◆ **INSTRUCTIONS FOR THE TASK**: Which words in parentheses that begin with a lowercase "i" does the piece on iCloud storage coin?
===== GIVEN TEXT =====
Each time one of these dire warnings has arrived, I’ve groaned and died a little. (iGroan, iDie)
Your iCloud storage is almost full. You have 7.99 MB remaining of 5 GB total storage.
It was with a huge amount of reluctance I let myself be frightened into the whole iCloud business all those years ago. ‘You could lose everything,’ was the mantra spouted to encourage me to sign up. I had to pay a strapping young lad — who could’ve been out using his muscles in my vege patch — a small fortune to connect me to the cumulus, but I went ahead.
Then it felt quite good. I had a mental image of my emails and photos being lugged up to a fluffy attic in the sky where termites and other earthly hazards couldn’t get them. I probably mixed up some of my childhood religious propaganda with a dose of natural superstition and then added a sprinkle of high tech terminology I’d gleaned from smart young things. I figured I had all my bases covered.
If I ever wanted to find a Christmas photo from the last ten years, I only had to reach into the cloud.
The reality of finding a ladder long enough (iClimb) or a young man desperate enough (iPay) seemed a problem I would face in the future.
Well the future is here, and I’m not happy. Who can I talk to? How the hell can the cloud be full? I was lead to believe clouds were infinite, like sand. Apple didn’t tell me I was only getting a mini cloud.
Maybe some of my other beliefs are up for question. Do only good people sit on clouds or is a regular free-for-all up there? Could someone be swinging in a hammock defacing my photos and reading my emails?
===== INFORMATION =====
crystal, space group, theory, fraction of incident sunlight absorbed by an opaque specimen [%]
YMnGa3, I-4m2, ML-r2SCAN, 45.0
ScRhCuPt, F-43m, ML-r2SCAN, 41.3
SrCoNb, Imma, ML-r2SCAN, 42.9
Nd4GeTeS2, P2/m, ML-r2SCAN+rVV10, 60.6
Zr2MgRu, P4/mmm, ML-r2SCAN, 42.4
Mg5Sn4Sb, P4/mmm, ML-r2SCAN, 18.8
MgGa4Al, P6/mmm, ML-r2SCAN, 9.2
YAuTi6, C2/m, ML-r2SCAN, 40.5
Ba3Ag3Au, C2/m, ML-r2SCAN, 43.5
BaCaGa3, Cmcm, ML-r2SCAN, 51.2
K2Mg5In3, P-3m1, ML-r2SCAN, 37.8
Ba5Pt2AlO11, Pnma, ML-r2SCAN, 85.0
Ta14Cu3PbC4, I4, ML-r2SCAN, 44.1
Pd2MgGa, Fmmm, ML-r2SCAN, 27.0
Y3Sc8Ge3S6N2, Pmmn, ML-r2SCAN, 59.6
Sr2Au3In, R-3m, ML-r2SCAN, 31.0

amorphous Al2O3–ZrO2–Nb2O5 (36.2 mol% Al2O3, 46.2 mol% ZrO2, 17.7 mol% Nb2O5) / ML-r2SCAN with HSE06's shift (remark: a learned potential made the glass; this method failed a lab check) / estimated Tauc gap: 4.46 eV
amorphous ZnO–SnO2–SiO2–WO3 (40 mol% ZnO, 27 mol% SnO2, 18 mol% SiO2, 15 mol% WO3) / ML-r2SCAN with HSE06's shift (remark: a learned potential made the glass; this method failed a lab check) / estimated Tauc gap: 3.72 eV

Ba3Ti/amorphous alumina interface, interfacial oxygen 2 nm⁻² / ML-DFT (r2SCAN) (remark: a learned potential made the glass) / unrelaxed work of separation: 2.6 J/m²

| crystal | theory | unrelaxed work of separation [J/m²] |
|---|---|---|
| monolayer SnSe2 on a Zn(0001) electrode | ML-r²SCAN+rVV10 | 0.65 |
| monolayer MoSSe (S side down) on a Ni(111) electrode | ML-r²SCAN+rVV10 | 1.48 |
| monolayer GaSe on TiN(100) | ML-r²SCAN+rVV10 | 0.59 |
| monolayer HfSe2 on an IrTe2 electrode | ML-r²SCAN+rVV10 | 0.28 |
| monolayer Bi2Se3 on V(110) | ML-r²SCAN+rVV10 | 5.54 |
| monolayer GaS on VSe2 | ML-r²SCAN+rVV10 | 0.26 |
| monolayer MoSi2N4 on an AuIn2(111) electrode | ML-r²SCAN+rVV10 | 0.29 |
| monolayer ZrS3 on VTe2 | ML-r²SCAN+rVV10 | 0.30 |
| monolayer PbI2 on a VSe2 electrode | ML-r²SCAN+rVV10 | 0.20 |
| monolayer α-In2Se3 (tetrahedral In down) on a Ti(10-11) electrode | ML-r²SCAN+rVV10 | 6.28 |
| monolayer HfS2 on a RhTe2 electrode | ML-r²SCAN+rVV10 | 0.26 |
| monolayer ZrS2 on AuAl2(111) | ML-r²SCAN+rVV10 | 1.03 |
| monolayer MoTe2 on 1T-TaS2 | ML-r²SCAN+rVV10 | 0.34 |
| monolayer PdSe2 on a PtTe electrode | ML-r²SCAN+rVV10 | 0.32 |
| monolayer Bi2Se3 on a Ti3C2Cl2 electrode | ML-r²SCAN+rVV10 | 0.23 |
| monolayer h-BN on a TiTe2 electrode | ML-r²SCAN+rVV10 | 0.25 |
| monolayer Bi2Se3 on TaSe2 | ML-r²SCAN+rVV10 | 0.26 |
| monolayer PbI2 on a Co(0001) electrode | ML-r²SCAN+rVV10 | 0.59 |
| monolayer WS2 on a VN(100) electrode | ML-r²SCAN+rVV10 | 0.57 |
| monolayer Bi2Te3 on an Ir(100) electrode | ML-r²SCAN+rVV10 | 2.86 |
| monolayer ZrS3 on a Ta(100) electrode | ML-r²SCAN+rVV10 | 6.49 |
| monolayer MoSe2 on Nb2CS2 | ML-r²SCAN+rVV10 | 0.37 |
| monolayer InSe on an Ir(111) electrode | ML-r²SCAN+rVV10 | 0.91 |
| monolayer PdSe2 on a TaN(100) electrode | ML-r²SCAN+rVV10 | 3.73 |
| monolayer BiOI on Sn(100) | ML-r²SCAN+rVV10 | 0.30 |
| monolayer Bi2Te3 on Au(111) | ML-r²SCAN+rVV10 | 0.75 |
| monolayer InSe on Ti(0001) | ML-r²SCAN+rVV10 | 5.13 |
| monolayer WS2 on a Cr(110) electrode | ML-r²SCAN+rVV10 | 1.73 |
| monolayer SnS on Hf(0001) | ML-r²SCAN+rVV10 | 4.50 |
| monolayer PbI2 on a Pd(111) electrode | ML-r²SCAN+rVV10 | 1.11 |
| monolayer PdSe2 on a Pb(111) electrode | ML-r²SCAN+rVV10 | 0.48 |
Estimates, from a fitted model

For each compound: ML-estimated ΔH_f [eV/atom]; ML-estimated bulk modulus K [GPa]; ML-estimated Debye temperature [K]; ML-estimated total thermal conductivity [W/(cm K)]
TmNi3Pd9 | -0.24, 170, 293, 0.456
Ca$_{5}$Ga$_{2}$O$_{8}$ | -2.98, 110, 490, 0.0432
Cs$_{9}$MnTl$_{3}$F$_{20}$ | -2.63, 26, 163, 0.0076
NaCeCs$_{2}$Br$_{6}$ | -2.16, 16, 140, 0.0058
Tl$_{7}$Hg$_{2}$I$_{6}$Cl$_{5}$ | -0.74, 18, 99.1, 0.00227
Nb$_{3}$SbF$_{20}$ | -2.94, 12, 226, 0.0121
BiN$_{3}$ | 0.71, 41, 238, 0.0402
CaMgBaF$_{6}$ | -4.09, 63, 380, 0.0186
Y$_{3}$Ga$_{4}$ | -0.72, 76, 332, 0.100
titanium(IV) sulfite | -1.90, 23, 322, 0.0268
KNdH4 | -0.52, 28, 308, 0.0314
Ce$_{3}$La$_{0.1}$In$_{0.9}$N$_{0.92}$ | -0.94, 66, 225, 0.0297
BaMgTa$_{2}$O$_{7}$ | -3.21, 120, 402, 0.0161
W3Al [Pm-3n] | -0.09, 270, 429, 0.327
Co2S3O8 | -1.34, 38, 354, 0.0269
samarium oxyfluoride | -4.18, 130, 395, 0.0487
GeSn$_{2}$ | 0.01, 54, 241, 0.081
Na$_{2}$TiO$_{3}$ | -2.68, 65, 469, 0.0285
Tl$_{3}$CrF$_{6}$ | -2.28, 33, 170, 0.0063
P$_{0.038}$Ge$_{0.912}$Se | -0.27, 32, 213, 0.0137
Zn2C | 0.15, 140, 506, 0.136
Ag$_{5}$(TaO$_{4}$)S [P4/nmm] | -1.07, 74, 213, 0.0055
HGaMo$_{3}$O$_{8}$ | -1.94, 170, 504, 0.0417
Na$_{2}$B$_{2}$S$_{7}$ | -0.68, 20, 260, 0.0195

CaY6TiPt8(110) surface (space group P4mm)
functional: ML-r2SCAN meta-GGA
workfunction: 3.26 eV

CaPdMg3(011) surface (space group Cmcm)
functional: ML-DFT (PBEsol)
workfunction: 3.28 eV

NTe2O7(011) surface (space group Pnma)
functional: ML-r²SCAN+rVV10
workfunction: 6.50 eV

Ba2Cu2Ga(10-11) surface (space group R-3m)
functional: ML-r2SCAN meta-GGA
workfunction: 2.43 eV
=====
◆ **EXERCISE RESULT**: iGroan, iDie, iClimb, iPay